2. Saying “No” More Often

Protecting your energy is an important part of becoming mentally strong. Your time is the most valuable resource you have; if you aren’t discerning about how much of it you give to others, you won’t have any left over for yourself. That means saying no to commitments and favors you don’t want to do, without feeling shame or remorse.

If you’re a people-pleaser, saying no is hard — but with practice, it becomes easier to choose yourself over pleasing others. In case you need them, here are some handy ways to say no when you don’t want to do something:

  • “I wish I could, but I can’t.”
  • “No, but thank you for asking.”
  • “Sorry, I have other plans!”
  • “I really can’t take on another project right now.”

And, when all else fails, remember the broken record technique from DBT: repeat yourself over and over again until the person listening finally gets the message. An example?

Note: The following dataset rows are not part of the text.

PET-MAD-S 1.6+D3(BJ) (machine-learned potential) gives ordered Cd$_{0.375}$Hg$_{0.25}$Zn$_{0.375}$S [P3m1] a C44 of 15.17 GPa, a Poisson's ratio (Voigt–Reuss–Hill average) of 0.371, a longitudinal sound speed in the polycrystalline material of 4.073 km/s, a transverse wave speed c$_T$ in a polycrystalline solid of 1.847 km/s and a Debye temperature from elastic wave velocities of 218.2 K.
PET-OMAD-S (machine-learned potential) gives tetragonal YPO$_4$ a C44 of 72.04 GPa, a Poisson's ratio (Voigt–Reuss–Hill average) of 0.301, a longitudinal sound speed in the polycrystalline material of 7.327 km/s, a transverse wave speed c$_T$ in a polycrystalline solid of 3.905 km/s and a Debye temperature from elastic wave velocities of 569.2 K.
PET-OMAD-S (machine-learned potential) gives IrIn$_6$ [P4/mmm] a C44 of 10.13 GPa, a Poisson's ratio (Voigt–Reuss–Hill average) of 0.379, a longitudinal sound speed in the polycrystalline material of 3.069 km/s, a transverse wave speed c$_T$ in a polycrystalline solid of 1.356 km/s and a Debye temperature from elastic wave velocities of 159.1 K.
MACE-MPA-0 (machine-learned potential) gives MoNi$_2$Ru [P4/mmm] a C44 of 146.4 GPa, a Poisson's ratio (Voigt–Reuss–Hill average) of 0.324, a longitudinal sound speed in the polycrystalline material of 6.038 km/s, a transverse wave speed c$_T$ in a polycrystalline solid of 3.082 km/s and a Debye temperature from elastic wave velocities of 438.1 K.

At the r2SCAN meta-GGA level, an In atom (neighbours O at 2.07, 2.10, 2.19, 2.20 and 2.28 Å; nearest metal Ga at 2.96 Å; 4.21 Å from the defect) at an O vacancy (charge +1; the missing O was bonded to 2 Ga and 1 Zn; nearest metals Ga at 1.9 Å, Zn at 1.9 Å, Ga at 1.9 Å, Ga at 3.1 Å and Ga at 3.3 Å) in In-Ga-Zn oxide (amorphous, 1:2:1 metal atomic ratio) (remark: a learned potential made the glass; the structure isn't a minimum in HSE06; this form is never the stable one in HSE06) shows a site-projected s spin magnetisation (PAW sphere) of 0.001 electrons, a spin-up minus spin-down p occupancy of the atom's PAW sphere of 0.000 electrons and a d-orbital spin population in the atom's PAW sphere of 0.000 electrons.
According to r2SCAN meta-GGA, an In atom (neighbours O at 2.14, 2.15, 2.17, 2.19, 2.22 and 2.39 Å; nearest metal Ga at 3.04 Å; 4.05 Å from the defect) at an O vacancy holding two H (charge +1; as H2; the missing O was bonded to 1 In and 2 Ga; nearest metals Ga at 2.1 Å, In at 2.5 Å, Ga at 2.6 Å, Ga at 2.9 Å and Ga at 3.4 Å) in amorphous In-Ga-Zn oxide (In:Ga:Zn = 1:4:1) (remark: a learned potential made the glass; this form is never the stable one in HSE06) has a site-projected s spin magnetisation (PAW sphere) of 0.002 electrons, a spin-up minus spin-down p occupancy of the atom's PAW sphere of 0.000 electrons and a d-orbital spin population in the atom's PAW sphere of 0.000 electrons.
According to LAK on r2SCAN geometries, a Ga atom (neighbours O at 1.86, 1.87, 1.94, 1.95 and 2.21 Å; nearest metal Ga at 2.73 Å; 2.01 Å from the defect) at an O vacancy holding one H (charge 0; as H on metal; the missing O was bonded to 2 Ga and 1 Zn; nearest metals Ga at 1.9 Å, Ga at 2.0 Å, Zn at 2.1 Å, Ga at 2.6 Å and Zn at 3.1 Å) in amorphous oxide of Ga and Zn in the atomic ratio 2:1 (remark: a learned potential made the glass; this form is never the stable one in HSE06) has a site-projected s spin magnetisation (PAW sphere) of 0.005 electrons, a spin-up minus spin-down p occupancy of the atom's PAW sphere of 0.004 electrons and a d-orbital spin population in the atom's PAW sphere of 0.001 electrons.
At the r2SCAN meta-GGA level, an H atom (neighbours Zn at 1.72 Å (which has 4 O); nearest O at 2.31 and 2.35 Å) with the most spin in its sphere at interstitial H (charge 0; as H on metal; nearest metals Zn at 1.7 Å, Zn at 2.4 Å, In at 2.8 Å, In at 3.1 Å and Zn at 3.2 Å) in amorphous oxide of In and Zn in the atomic ratio 2:1 (remark: a learned potential made the glass; the structure isn't a minimum in HSE06; this form is never the stable one in HSE06) shows a site-projected s spin magnetisation (PAW sphere) of 0.247 electrons.
At the HSE06 on r2SCAN geometries level, an O atom (neighbours Ga at 1.82 Å (which has 3 O), Ga at 1.88 Å (4 O), Zn at 2.03 Å (3 O); 2.59 Å from the defect) at an O vacancy (charge +1; the missing O was bonded to 2 Ga and 2 Zn; nearest metals Ga at 1.9 Å, Zn at 1.9 Å, Zn at 2.5 Å, Zn at 3.0 Å and Ga at 3.1 Å) in amorphous Ga-Zn oxide (Ga:Zn = 1:1) (remark: a learned potential made the glass; this form is never the stable one in HSE06) shows a site-projected s spin magnetisation (PAW sphere) of 0.011 electrons and a spin-up minus spin-down p occupancy of the atom's PAW sphere of 0.075 electrons.
According to HSE06 on r2SCAN geometries, an O atom (neighbours Ga at 1.87 Å (which has 4 O), Zn at 2.13 Å (4 O), In at 2.20 Å (5 O), In at 2.26 Å (4 O); 2.77 Å from the defect) at an O vacancy (charge +1; the missing O was bonded to 2 In and 1 Zn; nearest metals In at 2.1 Å, In at 2.3 Å, Zn at 2.3 Å, In at 3.0 Å and In at 3.2 Å) in In-Ga-Zn oxide (amorphous, 2:1:3 metal atomic ratio) (remark: a learned potential made the glass; this form is never the stable one in HSE06) has a site-projected s spin magnetisation (PAW sphere) of 0.007 electrons and a spin-up minus spin-down p occupancy of the atom's PAW sphere of 0.051 electrons.
According to LAK on r2SCAN geometries, a Ga atom (neighbours O at 1.80, 1.83, 1.88 and 1.89 Å; nearest metal Ga at 3.07 Å; 4.41 Å from the defect) at an O vacancy holding one H (charge 0; as H on metal; the missing O was bonded to 3 Ga; nearest metals Ga at 1.6 Å, Ga at 1.7 Å, Ga at 1.9 Å, Zn at 3.2 Å and Ga at 3.3 Å) in amorphous Ga-Zn oxide (Ga:Zn = 5:1) (remark: a learned potential made the glass; this form is never the stable one in HSE06) has a site-projected s spin magnetisation (PAW sphere) of 0.010 electrons, a spin-up minus spin-down p occupancy of the atom's PAW sphere of 0.011 electrons and a d-orbital spin population in the atom's PAW sphere of 0.002 electrons.
According to LAK on r2SCAN geometries, an In atom (neighbours O at 2.10, 2.11, 2.16, 2.18 and 2.22 Å; nearest metal Ga at 3.14 Å; 2.83 Å from the defect) at interstitial H (charge 0; as H on metal; nearest metals Zn at 1.9 Å, Zn at 1.9 Å, In at 2.8 Å, In at 3.0 Å and Ga at 3.2 Å) in In-Ga-Zn oxide (amorphous, 2:3:1 metal atomic ratio) (remark: a learned potential made the glass; this form is never the stable one in HSE06) has a site-projected s spin magnetisation (PAW sphere) of -0.001 electrons, a spin-up minus spin-down p occupancy of the atom's PAW sphere of -0.001 electrons and a d-orbital spin population in the atom's PAW sphere of 0.001 electrons.
According to r2SCAN meta-GGA, a Zn atom (neighbours O at 1.92, 1.95 and 1.96 Å; nearest metal Zn at 2.53 Å; 2.19 Å from the defect) with the most spin in its sphere at an O vacancy (charge +1; the missing O was bonded to 5 Zn; nearest metals Zn at 2.2 Å, Zn at 2.2 Å, Zn at 2.3 Å, Zn at 2.4 Å and Zn at 2.7 Å) in amorphous oxide of Ga and Zn in the atomic ratio 1:5 (remark: a learned potential made the glass; it may ionize in a larger cell; this form is never the stable one in HSE06) has a site-projected s spin magnetisation (PAW sphere) of 0.049 electrons, a spin-up minus spin-down p occupancy of the atom's PAW sphere of 0.044 electrons and a d-orbital spin population in the atom's PAW sphere of 0.009 electrons.
According to HSE06 on r2SCAN geometries, an O atom (neighbours Ga at 1.81 Å (which has 3 O), Zn at 1.98 Å (4 O), In at 2.11 Å (5 O); 3.19 Å from the defect) at an O vacancy (charge +1; the missing O was bonded to 1 In, 1 Ga and 1 Zn; nearest metals Ga at 1.9 Å, Zn at 2.4 Å, In at 2.5 Å, Zn at 2.9 Å and In at 3.5 Å) in In-Ga-Zn oxide (amorphous, 4:2:3 metal atomic ratio) (remark: a learned potential made the glass; it may ionize in a larger cell; this form is never the stable one in HSE06) has a site-projected s spin magnetisation (PAW sphere) of 0.008 electrons and a spin-up minus spin-down p occupancy of the atom's PAW sphere of 0.048 electrons.
At the r2SCAN meta-GGA level, a Zn atom (neighbours O at 1.91, 1.96, 2.01 and 2.02 Å; nearest metal In at 2.86 Å; 4.79 Å from the defect) at an O vacancy (charge +1; the missing O was bonded to 4 Zn; nearest metals Zn at 1.8 Å, Zn at 2.1 Å, Zn at 2.3 Å, Zn at 2.6 Å and Zn at 3.6 Å) in amorphous oxide of In and Zn in the atomic ratio 1:5 (remark: a learned potential made the glass; it may ionize in a larger cell; this form is never the stable one in HSE06) shows a site-projected s spin magnetisation (PAW sphere) of 0.004 electrons, a spin-up minus spin-down p occupancy of the atom's PAW sphere of 0.003 electrons and a d-orbital spin population in the atom's PAW sphere of 0.002 electrons.
According to r2SCAN meta-GGA, an O atom (neighbours In at 2.11 Å (which has 5 O), In at 2.17 Å (5 O), In at 2.28 Å (5 O), In at 2.33 Å (5 O); 2.75 Å from the defect) at an O vacancy (charge +1; the missing O was bonded to 4 In; nearest metals In at 2.0 Å, In at 2.2 Å, In at 2.3 Å, In at 3.0 Å and Ga at 3.2 Å) in amorphous In-Ga oxide (In:Ga = 3:1) (remark: a learned potential made the glass; it may ionize in a larger cell; this form is never the stable one in HSE06) has a site-projected s spin magnetisation (PAW sphere) of 0.008 electrons and a spin-up minus spin-down p occupancy of the atom's PAW sphere of 0.045 electrons.
At the LAK on r2SCAN geometries level, an O atom (neighbours Ga at 1.84 Å (which has 4 O), Zn at 1.91 Å (4 O), Zn at 1.98 Å (4 O); 2.44 Å from the defect) at interstitial H (charge 0; as H on metal; nearest metals Zn at 1.7 Å, Zn at 1.8 Å, Ga at 3.1 Å, Ga at 3.2 Å and Zn at 3.7 Å) in amorphous In-Ga-Zn oxide (In:Ga:Zn = 1:1:4) (remark: a learned potential made the glass; the structure isn't a minimum in HSE06; this form is never the stable one in HSE06) shows a site-projected s spin magnetisation (PAW sphere) of 0.005 electrons and a spin-up minus spin-down p occupancy of the atom's PAW sphere of 0.103 electrons.
At the LAK on r2SCAN geometries level, an O atom (neighbours Ga at 1.85 Å (which has 3 O), Ga at 1.93 Å (4 O), Ga at 2.04 Å (5 O); 2.67 Å from the defect) at an O vacancy (charge +1; the missing O was bonded to 3 Ga; nearest metals Ga at 1.7 Å, Ga at 1.8 Å, Ga at 2.3 Å, Ga at 2.7 Å and Ga at 3.4 Å) in amorphous oxide of In and Ga in the atomic ratio 1:5 (remark: a learned potential made the glass; the structure isn't a minimum in HSE06; this form is never the stable one in HSE06) shows a site-projected s spin magnetisation (PAW sphere) of 0.007 electrons and a spin-up minus spin-down p occupancy of the atom's PAW sphere of 0.085 electrons.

YOUR FRIEND: “Hey, can you help me move next weekend?”

YOU: “Sorry, I can’t.”

THEM: “Are you sure? It would be a huge help.”

YOU: “Sorry, I can’t.”

THEM: “Oh. Okay, then.”

See how being a broken record can be an effective way of communicating your needs? Like saying no, the broken record technique becomes easier with practice, so make sure you use it regularly to protect your valuable time and energy.

3. Challenging Their Negative Thoughts

You can’t be mentally strong when your thoughts are overwhelmingly negative. Even if your actions say you are mentally strong, the constant stream of negative thoughts running through your head will have a subconscious effect on your mood and the way you carry yourself. That’s why mentally strong people know not to believe everything they think. Instead, they practice challenging their negative thoughts with questions like:

  • Is this true? How do I know this is true?
  • How would I cope with this?
  • What are the costs of thinking this way? What are the benefits?
  • Will this matter in five days, five months or five years?
  • What cognitive distortions am I using?

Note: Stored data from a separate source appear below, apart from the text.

Simulation summary

Cs2CdBr2F2 [I4/mmm, No. 139] | r²SCAN+rVV10 | energy offset between the first and second valence bands 0.00 eV
Pd4InBi [C2/m] | r2SCAN | shear elastic modulus 20.7 GPa | E 59.0 GPa | Poisson ratio 0.42 | calculated density 11.7 g/cm³ | B 125 GPa | A_U 4.7
Ti3Co2Sn3 [P-62m] | r2SCAN | interband contribution to ε_2 at 3 eV 20 | interband contribution to ε_2 at 5 eV 10
ScMoB2 [Amm2, No. 38] | r2SCAN | formation energy per atom -0.62 eV per atom
Pd14InBi [P4/mmm] | r2SCAN (remark: metallic, and in good metals electrons carry most of the heat) | K/μ 4.16 | speed of longitudinal sound waves 4.30 km/s | sound velocity v_T (shear mode) 1.83 km/s | average sound velocity 2.07 km/s | Debye temperature (Θ_D) 246 K | minimal lattice thermal conductivity (k_min) 0.71 W m-1 K-1
AgMn2PaO6 [R3, No. 146] | r²SCAN+U shifted to the HSE06 gap | theoretical energy difference ΔE (absorption onset minus band gap) 0.31 eV | energy at which direct absorption first reaches 10 per micrometre 1.92 eV | absorption coefficient at 589 nm from direct transitions 29 per μm | maximum theoretical PV efficiency for a 0.5-micrometer-thick absorber (direct absorption only) 20.0 %
Sr2InTiS5 [Cmc21] | r2SCAN | electron mass parallel to the a-axis 13 m_e | b-axis electron effective mass 36 m_e
La2Co2Sn [Cmmm, No. 65] | r2SCAN | highest spin moment in any atom-centred sphere 1.64 Bohr magnetons
C8H20N2O4 [P-1, No. 2] | r²SCAN+rVV10 | shear elastic modulus 5.6 GPa | E 14.8 GPa | Poisson ratio 0.33 | calculated density 1.28 g/cm³ | B 13.6 GPa | A_U 1.4
Sc3Sn5 [Fddd, No. 70] | r2SCAN | interband contribution to ε_2 at 3 eV 17 | interband contribution to ε_2 at 5 eV 8.3
PtHg2 [P4/mmm, No. 123] | r2SCAN | n(Pt 5d) per atom summed over filled states 9.3 | E_F-referenced center of mass of the occupied Pt 5d partial DOS -3.13 eV | n(Hg 5d) per atom summed over filled states 9.9 | E_F-referenced center of mass of the occupied Hg 5d partial DOS -7.61 eV
Rb3LiPa2S6 [C2/m, No. 12] | r²SCAN+rVV10 | average Bader charge of Rb 0.80 e | average Bader charge of Li 0.92 e | average Bader charge of Pa 2.24 e | average Bader charge of S -1.30 e
KFeCr2O8 [P-3, No. 147] | r²SCAN+U | theoretical E_g (direct) 2.34 eV
C6H16Cl2P2Sn [P-1, No. 2] | r²SCAN+rVV10 shifted to the HSE06 gap | 589 nm refractive index along an indicatrix axis inclined at 46° to b 1.88 | n (λ = 589 nm, E at 42° to a) 1.90 | refractive index (589 nm, 47° from c) 1.94
La2PdGa7 [P4mm, No. 99] | r2SCAN | CIELAB lightness 82 | a* value 0.00 | b* 2 | C* 2
Sr3SnSe4 [P4/mmm] | r²SCAN+rVV10 | n(Sn 5s) per atom summed over filled states 1.9 | occupied Sn 5s band center relative to the valence band maximum -6.01 eV | n(Sn 5p) per atom summed over filled states 1.7 | n(Se 4p) per atom summed over filled states 5.2 | occupied Se 4p band center relative to the valence band maximum -2.49 eV
Na3Sc2AlO6 [C2/m] | r2SCAN | nearest-neighbour Al–O distance 1.97 Å | nearest-neighbour Sc–O distance 2.11 Å | nearest-neighbour Na–O distance 2.35 Å
Mg5TiZn6 [Cmmm, No. 65] | r2SCAN | Ti-3d N(E_F) per eV per Ti atom 1.71 | Zn-3d N(E_F) per eV per Zn atom 0.007
BaAg6P2 [P4/mmm, No. 123] | r2SCAN (remark: metallic, and in good metals electrons carry most of the heat) | K/μ 2.64 | speed of longitudinal sound waves 3.41 km/s | sound velocity v_T (shear mode) 1.71 km/s | average sound velocity 1.92 km/s | Debye temperature (Θ_D) 209 K | minimal lattice thermal conductivity (k_min) 0.51 W m-1 K-1
Sr2NiIr3As4 [P-4m2, No. 115] | r2SCAN | nearest-neighbour Ir–As distance 2.47 Å | nearest-neighbour Ni–As distance 2.51 Å | nearest-neighbour Sr–As distance 3.25 Å
RaCuO2 [Cmcm, No. 63] | r²SCAN shifted to the HSE06 gap | long-wavelength index of refraction 2.24 | high-frequency dielectric constant 5.03 | n(589 nm) 2.45 | zero-frequency electronic birefringence Δn(0) 0.867 | Δn at 589 nm 1.260 | energy at which direct absorption first reaches 1 per micrometre 3.14 eV
CsAuI2Br [I4/mmm] | r²SCAN+rVV10 | ab-plane hole mass 0.13 m_e | m_h* (∥ c) 1.8 m_e
Pb2AsAt [R-3m] | r²SCAN+rVV10 | electronic DOS at the Fermi energy 0.045 per eV per atom
Mg14CoMnO16 [P4/mmm, No. 123] | r²SCAN+U | average volume per atom 9.4 A^3/atom
AcTl3 [Pm-3m, No. 221] | r2SCAN | interband contribution to ε_2 at 0.5 eV 137 | interband contribution to ε_2 at 0.75 eV 62 | interband contribution to ε_2 at 1 eV 44 | interband contribution to ε_2 at 1.25 eV 26 | interband contribution to ε_2 at 1.5 eV 23 | interband contribution to ε_2 at 2 eV 15
YbGa4 [C2/m] | r2SCAN | Re ε_r at 633 nm wavelength 3.5 | imaginary relative permittivity (2nk) at 633 nm 28
Sr5AuZn2 [I4/mcm, No. 140] | r2SCAN | shear elastic modulus 11.3 GPa | E 29.3 GPa | Poisson ratio 0.30 | calculated density 4.60 g/cm³ | B 25.0 GPa | A_U 0.01
La2Pd4Ga3 [Cmce] | r2SCAN | average Bader charge of La 1.49 e | average Bader charge of Pd -0.83 e | average Bader charge of Ga 0.11 e
ScZr2Ru4Al [R-3m, No. 166] | r2SCAN | Sc-3d N(E_F) per eV per Sc atom 0.25 | Zr-4d N(E_F) per eV per Zr atom 0.41 | Ru-4d N(E_F) per eV per Ru atom 0.40 | Al-3p N(E_F) per eV per Al atom 0.23
Ba3RhAg [P2_1/m, No. 11] | r2SCAN | interband contribution to ε_2 at 0.5 eV 44 | interband contribution to ε_2 at 0.75 eV 24 | interband contribution to ε_2 at 1 eV 13 | interband contribution to ε_2 at 1.25 eV 13 | interband contribution to ε_2 at 1.5 eV 13 | interband contribution to ε_2 at 2 eV 12
CaY2Pt3 [P4/mmm, No. 123] | r2SCAN | n(Y 4d) per atom summed over filled states 2.1 | E_F-referenced center of mass of the occupied Y 4d partial DOS -3.17 eV | n(Pt 5d) per atom summed over filled states 9.2 | E_F-referenced center of mass of the occupied Pt 5d partial DOS -3.30 eV
RbCaZnCl5 [C2/c, No. 15] | r²SCAN+rVV10 | average Bader charge of Rb 0.88 e | average Bader charge of Ca 1.60 e | average Bader charge of Zn 1.19 e | average Bader charge of Cl -0.73 e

4. Accepting Your Emotions

Finally, you can’t be mentally strong if you’re constantly at war with yourself. You need to accept your feelings, both positive and negative, and make sure you take active steps to cope with them. Radical acceptance is a DBT skill that asks you to unconditionally accept every part of yourself, both positive and negative.

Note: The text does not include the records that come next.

Crystal, Space group, Functional, Magnetization M [μ_B/atom]
MgCd7Te16, P-1, DFT (r2SCAN), 0.0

formula & symmetry & case & functional & substitution energy [eV] \\
\hline
Ti$_{2}$SiMoC$_{4}$ & P3m1 & substitutional B on the C site (next to 1 Si and 3 Ti), site fraction 1/16 & DFT-r2SCAN & 2.17 \\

Calculated properties

[rev-vdW-DF2] Bi2CoNiO6 (space group P4mm), -1% uniaxial strain along [001]: mean transverse strain = 0.208 %
[DFT-PBEsol] Nb4InC3 (space group #194), uniaxial strain ε = +1.6% along [0001]: mean transverse strain = -0.337 %
[DFT-PBEsol] Hf2NbN3 (space group #164), uniaxial strain ε = +1.5% along [0001]: mean transverse strain = -0.472 %
[DFT-PBEsol] delafossite PtCoO2, uniaxial strain ε = +1% along [0001]: mean transverse strain = -0.286 %
[PBE+D3(BJ)] SnMoS4 (space group #187), uniaxial strain ε = +3% along [0001]: mean transverse strain = -0.087 %
[DFT-PBEsol] Mn3NiN (space group P4/mmm), -1% uniaxial strain along [110] (remark: doubtful): mean transverse strain = 0.294 %
[DFT-PBE] Sr3MgNb2O9 (space group #164), uniaxial strain ε = +1% along [11-20]: mean transverse strain = -0.244 %
[DFT-r2SCAN] δ′-NbN (space group #194), uniaxial strain ε = +0.8% along [1-100]: mean transverse strain = -0.278 %
[DFT-PBEsol] Sn3Si (space group #156), uniaxial strain ε = -0.75% along [0001]: mean transverse strain = 0.149 %
[DFT-PBEsol] YScGaN3 (space group P3m1), +2% uniaxial strain along [11-20]: mean transverse strain = -0.572 %
[DFT-PBE] MgZnO2 (space group #156), uniaxial strain ε = -0.5% along [1-100]: mean transverse strain = 0.173 %
[PBE+D3(BJ)] Mo2S3Te (space group #156), uniaxial strain ε = +4.5% along [0001]: mean transverse strain = -0.166 %
[DFT-PBEsol] BaAg2Pb (space group R-3m), -1% uniaxial strain along [0001]: mean transverse strain = 0.152 %
[DFT-r2SCAN] V4CN3 (space group #156), uniaxial strain ε = -0.75% along [11-20]: mean transverse strain = 0.267 %
[DFT-PBEsol] CoIrNi2Si8 (space group #166), uniaxial strain ε = +1% along [0001]: mean transverse strain = -0.299 %
[DFT-r2SCAN] YFe3 (space group #166), uniaxial strain ε = -0.75% along [0001]: mean transverse strain = 0.183 %
[DFT-PBE] TiMoN2 (space group #187), uniaxial strain ε = +1% along [0001]: mean transverse strain = -0.266 %
[DFT (LDA)] Al2PAs (space group #156), uniaxial strain ε = +3% along [0001]: mean transverse strain = -0.602 %
[DFT-PBEsol] Cu2Sc2S3Se (space group C2), -2% uniaxial strain along [100] (remark: doubtful): mean transverse strain = 0.970 %
[DFT-PBE] Sn3SiGe4 (space group #156), uniaxial strain ε = +3% along [0001]: mean transverse strain = -0.571 %
[PBE+D3(BJ)] Mo2Se3Te (space group #156), uniaxial strain ε = -1% along [11-20]: mean transverse strain = 0.185 %
[DFT-r2SCAN] Sn5Se2Te3 (space group #166), uniaxial strain ε = -2.4% along [0001]: mean transverse strain = 0.812 %
[DFT-PBEsol] NaLiS2 (space group #194), uniaxial strain ε = -0.8% along [1-100]: mean transverse strain = 0.238 %
[DFT-r2SCAN] Nb2CN (space group P4/nmm), -1.6% uniaxial strain along [001]: mean transverse strain = 0.272 %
Calculated properties

| formula | system | theory | remark | result |
|---|---|---|---|---|
| antipolar Pbca phase of Hf0.5Zr0.5O2 with 12.5% of the cations replaced by La, another 6.25% by Ce and 3.12% of the O atoms removed for charge compensation | relaxed lattice parameters and positions (zero stress), one Hf13Zr13La4Ce2O62 SQS, no configurational averaging | r2SCAN+rVV10 | the antipolar phase is strongly distorted | mean Bader charge of La 2.15 e; mean Bader charge of Hf 2.72 e; mean Bader charge of Zr 2.68 e; mean Bader charge of Ce 2.40 e; mean Bader charge of O -1.35 e |
| P42/nmc tetragonal HfO2 containing 6.25% lanthanum and 3.12% tungsten on the metal sites | relaxed lattice parameters and positions (zero stress), one Hf29La2WO64 SQS, no configurational averaging | r2SCAN+rVV10 | the tetragonal cell is distorted, and is tetragonal only on average | mean Bader charge of La 2.16 e; mean Bader charge of Hf 2.73 e; mean Bader charge of W 3.09 e; mean Bader charge of O -1.35 e |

You might also try the DARE technique from Barry McDonagh’s book, which states you should accept and observe your emotions, then run towards them as if you are excited by your negative emotions.

After accepting and generating excitement about your emotions, you’re then free to engage with something else that takes up your full attention. In other words, only after accepting your emotions can you ever move on from them to become mentally strong.